What it is:
Python application for optical character recognition of characters from the dead sea scrolls.
Setup:
- make sure you have Python 2.7.x. installed.
- install pip for automatically installing dependencies.
- Make sure you have virtualenv installed (
pip install virtualenv
) - run
virtualenv --python=python2.7 venv
- run
source venv/bin/activate
- run
pip install -r requirements.txt
requirements:
- Python 2.7.x.
- pip
- virtualenv
- MATLAB R2018a
- MATLAB Engine API for Python
adding dependencies:
To add a new dependencies:
- run
pip install <package>
- run
pip freeze > requirements.txt
The first command will install the desired package, while the second updates the requirements.txt file.
removing a dependency:
To remove an installed dependency:
- run
pip uninstall <package>
- run
pip freeze > requirements.txt
The first command will uninstall the desired package, while the second updates the requirements.txt file.
installing MATLAB Engine API for Python:
-
Make sure the virtual environment is activated:
source venv/bin/activate
-
run
cd [Matlab installation directory]/extern/engines/python
-
run
sudo python setup.py install
running the pipeline:
From the project root directory:
- run
python pipeline.py [input directory] [output directory]
This will segment the words for each of the images in the input directory.
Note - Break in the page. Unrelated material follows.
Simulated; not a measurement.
{"formula": "Be2SiO4", "space_group": "R-3", "property": "spin–orbit splittings at the band edges", "method": {"name": "r²SCAN with spin–orbit coupling", "program": "dft", "known_error": "In our tests on 11 semiconductors with no atom heavier than tellurium, r²SCAN's split-off energies were typically 5% under the measured ones (in Carrier and Wei, arXiv:cond-mat/0403409), while its gaps are usually too narrow, and its spin splittings have had only one test against measurement (Sakano et al., arXiv:1205.3005)."}, "notes": ["The bands, and so the gap, were made self-consistent with spin–orbit coupling, with no atom moved.", "The crystal has an inversion, which with time reversal keeps every level twofold, so no band's spins are split.", "Coordinates of k are in the reciprocal axes of the conventional cell.", "The remaining notes are on the crystal's structure and ground state.", "The gap in r²SCAN is typically 20 to 30% too narrow, by our tests."], "values": {"r²SCAN_gap_without_the_coupling_eV": 6.7, "r²SCAN_gap_with_the_coupling_eV": 6.7, "valence_top_at": "near k = (0, 0.01, 0.4)", "conduction_bottom_at": "Γ", "valence_spin_splitting_meV": 0, "valence_spin_splitting_coefficient_α_eV_Å": 0, "conduction_spin_splitting_meV": 0, "conduction_spin_splitting_coefficient_α_eV_Å": 0}, "measured": ["Measured: band gap 8.5 eV (single crystal, 300 K, estimate from VUV reflection and luminescence excitation spectra)."], "structure": {"cell": {"a": 12.465, "c": 8.241}, "sites": [["Be", "18f", 0.0156, 0.21, 0.4156], ["Be", "18f", 0.0174, 0.2117, 0.0844], ["Si", "18f", 0.0159, 0.2115, 0.7499], ["O", "18f", 0, 0.6671, 0.5834], ["O", "18f", 0.0868, 0.2089, 0.5847], ["O", "18f", 0.0881, 0.2095, 0.2498], ["O", "18f", 0.0877, 0.2098, 0.9152]], "relaxed_in": "r²SCAN", "starting_structure": "a measured one from the Crystallography Open Database"}, "ground_state": {"method": "r²SCAN", "program": "dft", "energy_above_hull_meV_per_atom": 0, "magnetic_order": "none"}, "notes_on_the_results": {"notes": ["Without the coupling, neither edge is a threefold level that lies clear of the other bands, so no split-off energy is given."]}, "run_times": {"this_property": ["r²SCAN+SOC single point with band energies (42 atoms, 3×3×3 k-mesh, with a search for the band edges over many further k-points): 20 s on 16 vCPUs (AMD EPYC)."]}}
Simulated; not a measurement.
{"formula": "Ba3Mn2RuO9", "space_group": "R3m", "property": "a calculation that gave no result", "of": {"calculation": "magnetocrystalline anisotropy", "settings": {"functional": "r2SCAN", "self-consistent": false}}, "method": {"name": "magnetocrystalline anisotropy, for the crystal as relaxed in r²SCAN+U (U = 1.7 eV on Mn)", "program": "dft"}, "notes": ["The remaining notes are on the crystal's structure and ground state.", "r²SCAN+U can choose the wrong magnetic order, or give one to a crystal that really has none."], "caution": "The crystal's structure or ground state is in some doubt; see the notes after the results.", "structure": {"cell": {"a": 5.711, "c": 21.327}, "sites": [["Ba", "3a", 0, 0, 0], ["Ba", "3a", 0, 0, 0.217], ["Ba", "3a", 0, 0, 0.4371], ["Mn", "3a", 0, 0, 0.7204], ["Mn", "3a", 0, 0, 0.8366], ["Ru", "3a", 0, 0, 0.6014], ["O", "9b", 0.1466, 0.8534, 0.7776], ["O", "9b", 0.1706, 0.8294, 0.5508], ["O", "9b", 0.1831, 0.8169, 0.3302]], "relaxed_in": "r²SCAN+U (U = 1.7 eV on Mn)", "starting_structure": "a calculated one from the Materials Project"}, "ground_state": {"method": "r²SCAN+U", "program": "dft", "energy_above_hull_meV_per_atom": 12, "magnetic_order": "antiferromagnetic", "kind_of_order_is_decided_in_this_method": false}, "notes_on_the_results": {"notes": ["The anisotropy is not settled, since the spins' response to spin–orbit coupling comes out unstable. An unstable response may be the method's fault, or the calculated collinear order may be no minimum.", "The remaining notes are on the crystal's structure and ground state.", "The magnetic order is in doubt, since the runs that ranked the orders may have filled the orbitals differently.", "In its magnetic order, a distortion strains the crystal by up to 0.7% and shifts atoms by up to 0.03 Å, which is averaged out in the structure that is given.", "The crystal has moments on Ru, which has no U, and in our tests on such compounds the gap in r²SCAN+U was typically a third of HSE06's.", "The ground state leaves out spin–orbit coupling, which is strong on Ru, and can change or remove the moments, and with them the order and any gap."]}, "run_times": {"this_calculation": ["r²SCAN single point with force-theorem magnetic anisotropy, stopped by an error, 3 runs (30 atoms, 50 k-points, spin-polarised): 2.7 to 5.3 min each on 16 vCPUs (AMD EPYC), summing to 13 min."]}}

It will create a directory under output directory path for each of the images in the input directory named after the image name. In the generated folders, the images with the detected words will be stored.
Only grayscale images are supported. If a color image is found in the input directory, it will be converted to grayscale. Word segmentation is computationally expensive, a run for a single image take around 4 minutes.